Henry Chester gave a marvelous dissertation on enthusiasm when he said:
“Enthusiasm is one of the greatest assets of man. It beats money and power and influence.
“Single-handed the enthusiast convinces and dominates where the wealth accumulated by a small army of workers would scarcely raise a tremor of interest.
“Enthusiasm tramples over prejudice and apposition, spurns inaction, storms the citadel of its object and, like an avalanche, overwhelms and engulfs all obstacles.
“It is nothing less than faith in action.
“Faith and initiative rightly combined remove mountainous barriers and achieve the unheard of and miraculous.

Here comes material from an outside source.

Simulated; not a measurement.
{"formula": "KInSe2", "space_group": "C2/c", "property": "the gap in a hybrid that is tuned to an exact condition in this crystal", "method": {"name": "an optimally tuned hybrid, starting from the crystal as relaxed in r²SCAN+rVV10", "program": "Our DFT code; Quantum ESPRESSO 7.5 and the patched development version 8.0dev_s227 for the tuning; Wannier90 4.0.3", "run_in": "an optimally tuned hybrid with spin–orbit coupling", "in_general": "It is a PBE-based variant of Wing et al.'s hybrid (arXiv:2012.03278). Exact exchange has a share 1/ε∞ at long range. At short range it is tuned until removing an electron from a valence Wannier function costs its level's depth. Elements beyond Ni bring spin–orbit coupling. On 16 simple solids' measured cells, ours missed measured gaps by 0.13 eV on average, 0.4 at worst, allowing for omitted zero-point motion. Quantum ESPRESSO gives the energies, Wannier90 the function, pydefect the images' term and our DFT code the bands. Our own scripts find the share and the function's level and spread, and take spin–orbit coupling and off-mesh edges from a simpler hybrid.", "caveats": ["With r²SCAN's permittivity in place of a hybrid's, this version's gaps lay 0.1 eV under the published method's on average in 16 solids, and 0.3 eV under at most."]}, "notes": ["The crystal as relaxed in r²SCAN+rVV10 was calculated, with no atom moved, in a hybrid based on PBE whose share of exact exchange changes smoothly with the distance between electrons, from one value to another, and is half-way at 1.3 Å. That distance, set by a range parameter of 0.2 per bohr, is held fixed. Quantum ESPRESSO and Wannier90 tuned the share, and our DFT code gave the bands."], "values": {"band_gap_by_the_optimally_tuned_hybrid_in_eV": 3.18, "excess_of_the_least_direct_gap_over_the_band_gap_by_the_optimally_tuned_hybrid_in_eV": 0, "tuned_share_of_exact_exchange_at_short_range_in_%": 35.1, "spread_of_the_Wannier_function_that_it's_tuned_on_in_Å²": 2.32}, "structure": {"cell": {"a": 11.438, "b": 11.441, "c": 15.463, "beta": 98.7}, "sites": [["K", "8f", 0.0174, 0.1684, 0.3853], ["K", "8f", 0.232, 0.416, 0.1218], ["In", "8f", 0.1019, 0.1977, 0.6515], ["In", "8f", 0.146, 0.4461, 0.8425], ["Se", "4e", 0, 0.4131, 0.25], ["Se", "4e", 0, 0.9402, 0.25], ["Se", "8f", 0.0587, 0.3107, 0.9495], ["Se", "8f", 0.1989, 0.0599, 0.5505], ["Se", "8f", 0.238, 0.1737, 0.2596]], "relaxed_in": "r²SCAN+rVV10", "starting_structure": "a measured one from the Crystallography Open Database"}, "notes_on_the_results": {"notes": ["At long range the share is 21.4%, the inverse of the electronic permittivity, which by perturbation theory in r²SCAN is 4.68, the mean of the principal values 4.28, 4.88 and 4.89.", "The share at short range was tuned on a Wannier function of the topmost isolated valence bands (5 per formula unit). Of the functions nearest to Se, which make up 99% of the levels near the valence top, it had the highest mean level in a first trial. Its centre is at Se, and its spread is 2.32 Å².", "In exact theory, taking an electron out of the highest filled level costs just that level's depth. A solid's bands are too spread out to show whether a hybrid obeys this, so it is asked of the function. In a cell of 64 atoms, with 0.33 eV added for the hole's periodic images, taking the electron out cost 0.12 eV more than the depth at a share of 29%, and within 0.01 eV of the depth at a share of 35%. A straight line through those gives the tuned share, 35.1%. An error of a tenth in the images' term would move that by 1.7 points.", "Band gap in the tuned hybrid, with spin–orbit coupling: 3.18 eV, direct, at Γ. Without the coupling the band gap is 3.31 eV. The change that the coupling makes was found on a coarser k-mesh."]}, "run_times": {"this_calculation": ["Our DFT code, r²SCAN DFPT permittivity and Born charges with their ground state (32 atoms, 18 k-points, further k-points of its own for the field's response): 1.9 min on 16 vCPUs (AMD EPYC).", "pydefect, image-charge correction: 2 s on 4 vCPUs (AMD EPYC).", "Our DFT code, PBE-based global hybrid single point with band energies, 2 runs (32 atoms): 4.5 min (4 k-points, bands at 3 k-points) and 18 min (9 k-points, bands at 5 k-points) on 32 vCPUs.", "Our DFT code, range-separated hybrid single point, 2 runs (32 atoms): 2.3 min (9 k-points) and 3.3 min (4 k-points) on 32 vCPUs.", "Our DFT code, r²SCAN+SOC single point with band energies (32 atoms, 9 k-points, with a search for the band edges over many further k-points): 35 s on 16 vCPUs (AMD EPYC).", "Our DFT code, PBE-based global hybrid+SOC single point (32 atoms, 4 k-points): 57 min on 32 vCPUs (Intel Xeon)."]}}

“Set the germ of enthusiasm afloat in your plant, your office or on your farm. Carry it in your attitude and manner. It will spread and inﬂuence every ﬁber of your industry before you realize it. It will mean increase in production and decrease in costs; joy, pleasure, and satisfaction to your workers; life — real and virile; spontaneous, rock-bed results — the vital things that pay big dividends throughout life.”
Enthusiasm bears the same relationship to a human being that ﬁre bears to a steam boiler. It concentrates the powers of the mind and gives them the wings of action.
Every philosopher and every thinker has discovered that enthusiasm gives added meaning to words and changes the meaning of deeds. And some have discovered that it gives a greater power to thought, as well as to the spoken word.
The most important functions of enthusiasm are:
a. It serves as the major factor in converting negative into positive emotion.
b. It prepares the mind for the development and expression of faith.
Orison Swett Marden referred to enthusiasm as “the great force within us which is perpetually prodding us to do our best.” He called it an intense feeling of emotion known as a burning desire, without which words fail to carry conviction, deeds fail to impress and actions fall short of their intended mark.